One piece of advice is never criticize another person who has a high ARC.  It may be a factor but some of us still remember the ARC-nazis who use to wrongly harang people.  If you want to read some history of this you can look at this blog,
, but mind you some of the info there is old and may no longer be valid because of changes to how SL handles some things.

Typical blog, even though pretty well written, very very black and white on at least the arc issue.

One can't expect others to keep their "arc" so low all they can wear is three cubes. On the other hand, going by the logic from the blog you linked, the person with the most powerful computer will determine how far back everyone else needs to dial their detail.

So if I decide to run SL on a supercomputer and dress accordingly with a couple of billion worn triangles (hypothetically, since ofcourse SL can't handle that by itself), the rest of SL's residents will have to either avoid me completely or make sure their drawing distance is so low they won't ever get me on screen. That can't be right, there needs to be some balance...and that blog is clearly missing that.

Other than that, worth reading without a doubt.

It's the most thorough and balanced piece I have ever read on the subject of Lag.  But as I pointed out some of the info there is old (almost 3 years old now).

I know LL has updated how ARC is measured since that article so we can get a more accurate measure of an Avatars impact.  But it's still far from perfect.
▬▬▬
### APPLY WHAT YOU READ
A) List every different abbreviation written entirely in capital letters that appears in the discussion of avatars and lag.
B) Using the discussion of avatars and lag, give a short answer to each question.
(i) What should one never criticize another person for having, according to the opening advice?
(ii) In the hypothetical case, on what kind of machine does the writer decide to run SL?
(iii) About how old is some of the info said to be?

### DATA
▬▬▬
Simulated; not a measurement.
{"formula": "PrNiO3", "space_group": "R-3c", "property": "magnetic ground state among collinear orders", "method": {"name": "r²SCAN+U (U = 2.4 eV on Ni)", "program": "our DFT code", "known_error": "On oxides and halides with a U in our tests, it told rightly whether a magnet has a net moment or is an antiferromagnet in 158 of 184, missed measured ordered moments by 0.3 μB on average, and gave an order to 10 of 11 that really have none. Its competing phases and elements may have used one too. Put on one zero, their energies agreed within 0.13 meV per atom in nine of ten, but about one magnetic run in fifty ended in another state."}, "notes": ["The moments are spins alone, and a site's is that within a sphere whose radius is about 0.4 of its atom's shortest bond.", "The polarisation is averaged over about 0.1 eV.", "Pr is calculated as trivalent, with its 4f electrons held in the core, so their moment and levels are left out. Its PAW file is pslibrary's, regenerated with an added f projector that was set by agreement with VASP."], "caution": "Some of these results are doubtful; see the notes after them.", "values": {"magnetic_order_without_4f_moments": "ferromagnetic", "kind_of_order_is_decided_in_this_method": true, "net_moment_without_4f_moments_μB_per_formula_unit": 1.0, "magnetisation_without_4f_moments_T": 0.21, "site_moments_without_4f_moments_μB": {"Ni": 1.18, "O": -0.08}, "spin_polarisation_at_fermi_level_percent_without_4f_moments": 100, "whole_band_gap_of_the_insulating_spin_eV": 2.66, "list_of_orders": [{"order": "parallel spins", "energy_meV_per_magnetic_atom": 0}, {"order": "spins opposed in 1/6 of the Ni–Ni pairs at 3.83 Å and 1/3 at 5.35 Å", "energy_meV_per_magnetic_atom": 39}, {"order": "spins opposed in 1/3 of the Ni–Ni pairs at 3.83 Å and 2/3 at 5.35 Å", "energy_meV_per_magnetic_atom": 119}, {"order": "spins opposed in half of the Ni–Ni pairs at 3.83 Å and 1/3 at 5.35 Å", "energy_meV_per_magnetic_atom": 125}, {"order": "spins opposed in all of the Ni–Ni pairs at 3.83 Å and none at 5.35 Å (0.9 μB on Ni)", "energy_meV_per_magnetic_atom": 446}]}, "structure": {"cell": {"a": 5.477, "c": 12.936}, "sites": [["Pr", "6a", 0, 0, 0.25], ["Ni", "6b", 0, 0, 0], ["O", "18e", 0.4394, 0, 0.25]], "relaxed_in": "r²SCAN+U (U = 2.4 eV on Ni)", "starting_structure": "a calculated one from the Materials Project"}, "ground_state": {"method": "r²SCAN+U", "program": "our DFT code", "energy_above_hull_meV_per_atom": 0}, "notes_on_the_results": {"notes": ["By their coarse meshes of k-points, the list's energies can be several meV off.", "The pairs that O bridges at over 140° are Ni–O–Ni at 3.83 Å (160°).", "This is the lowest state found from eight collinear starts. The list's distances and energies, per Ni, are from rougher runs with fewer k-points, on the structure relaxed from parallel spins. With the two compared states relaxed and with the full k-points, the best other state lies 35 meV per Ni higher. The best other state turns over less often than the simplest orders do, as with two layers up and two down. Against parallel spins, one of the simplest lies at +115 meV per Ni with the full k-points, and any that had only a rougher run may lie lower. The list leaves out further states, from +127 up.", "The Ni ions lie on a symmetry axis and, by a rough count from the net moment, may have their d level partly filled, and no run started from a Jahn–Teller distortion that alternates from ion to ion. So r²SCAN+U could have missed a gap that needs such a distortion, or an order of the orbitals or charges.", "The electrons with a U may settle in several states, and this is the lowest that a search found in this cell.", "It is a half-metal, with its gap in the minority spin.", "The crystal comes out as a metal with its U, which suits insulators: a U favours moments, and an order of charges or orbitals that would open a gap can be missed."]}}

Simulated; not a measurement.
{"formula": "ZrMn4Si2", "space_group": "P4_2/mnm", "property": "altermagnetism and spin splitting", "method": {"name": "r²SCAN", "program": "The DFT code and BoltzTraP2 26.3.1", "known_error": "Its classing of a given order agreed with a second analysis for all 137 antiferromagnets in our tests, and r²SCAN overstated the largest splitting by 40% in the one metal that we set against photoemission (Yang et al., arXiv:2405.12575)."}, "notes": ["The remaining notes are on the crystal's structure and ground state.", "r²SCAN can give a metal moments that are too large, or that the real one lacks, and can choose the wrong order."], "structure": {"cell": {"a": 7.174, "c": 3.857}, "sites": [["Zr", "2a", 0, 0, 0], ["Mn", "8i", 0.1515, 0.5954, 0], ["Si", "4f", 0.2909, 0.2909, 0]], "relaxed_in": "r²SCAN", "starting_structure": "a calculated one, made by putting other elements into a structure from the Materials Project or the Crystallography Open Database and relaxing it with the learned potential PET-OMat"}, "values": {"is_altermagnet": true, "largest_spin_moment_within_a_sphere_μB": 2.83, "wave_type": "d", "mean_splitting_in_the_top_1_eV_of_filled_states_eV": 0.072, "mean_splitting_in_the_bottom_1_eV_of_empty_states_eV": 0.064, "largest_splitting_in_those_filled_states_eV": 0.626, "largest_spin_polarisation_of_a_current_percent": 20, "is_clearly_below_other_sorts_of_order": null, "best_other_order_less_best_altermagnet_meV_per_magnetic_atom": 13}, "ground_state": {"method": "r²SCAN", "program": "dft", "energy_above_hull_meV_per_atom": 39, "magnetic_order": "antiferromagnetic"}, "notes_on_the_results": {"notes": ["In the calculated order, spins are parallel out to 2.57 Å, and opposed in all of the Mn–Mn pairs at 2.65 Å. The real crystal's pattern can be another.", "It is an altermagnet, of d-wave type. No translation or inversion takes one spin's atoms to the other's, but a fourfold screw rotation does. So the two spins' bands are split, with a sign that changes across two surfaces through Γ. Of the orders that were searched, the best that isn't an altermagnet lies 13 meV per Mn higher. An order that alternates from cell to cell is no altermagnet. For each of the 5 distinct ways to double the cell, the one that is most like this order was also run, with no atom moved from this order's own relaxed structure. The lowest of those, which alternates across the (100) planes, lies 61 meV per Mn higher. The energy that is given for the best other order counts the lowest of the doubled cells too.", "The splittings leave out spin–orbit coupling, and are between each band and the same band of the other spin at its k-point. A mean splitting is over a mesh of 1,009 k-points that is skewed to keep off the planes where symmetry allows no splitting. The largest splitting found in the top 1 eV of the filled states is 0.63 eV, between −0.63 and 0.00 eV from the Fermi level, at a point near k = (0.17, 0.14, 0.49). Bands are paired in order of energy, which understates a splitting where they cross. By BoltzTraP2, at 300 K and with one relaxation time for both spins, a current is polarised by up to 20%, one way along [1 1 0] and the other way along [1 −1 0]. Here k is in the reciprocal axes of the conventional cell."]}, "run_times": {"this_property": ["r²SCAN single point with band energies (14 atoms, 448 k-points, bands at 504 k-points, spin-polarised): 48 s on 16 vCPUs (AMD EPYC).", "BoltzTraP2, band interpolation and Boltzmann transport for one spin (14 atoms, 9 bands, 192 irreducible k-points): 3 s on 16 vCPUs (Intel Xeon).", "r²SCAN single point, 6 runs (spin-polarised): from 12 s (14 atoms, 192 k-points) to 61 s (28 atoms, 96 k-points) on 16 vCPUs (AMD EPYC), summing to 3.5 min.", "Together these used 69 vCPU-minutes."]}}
▬▬▬
### ANSWERS TO THE PROBLEMS
A) ARC, SL, LL

B)
(i) A high ARC
(ii) A supercomputer
(iii) Almost 3 years old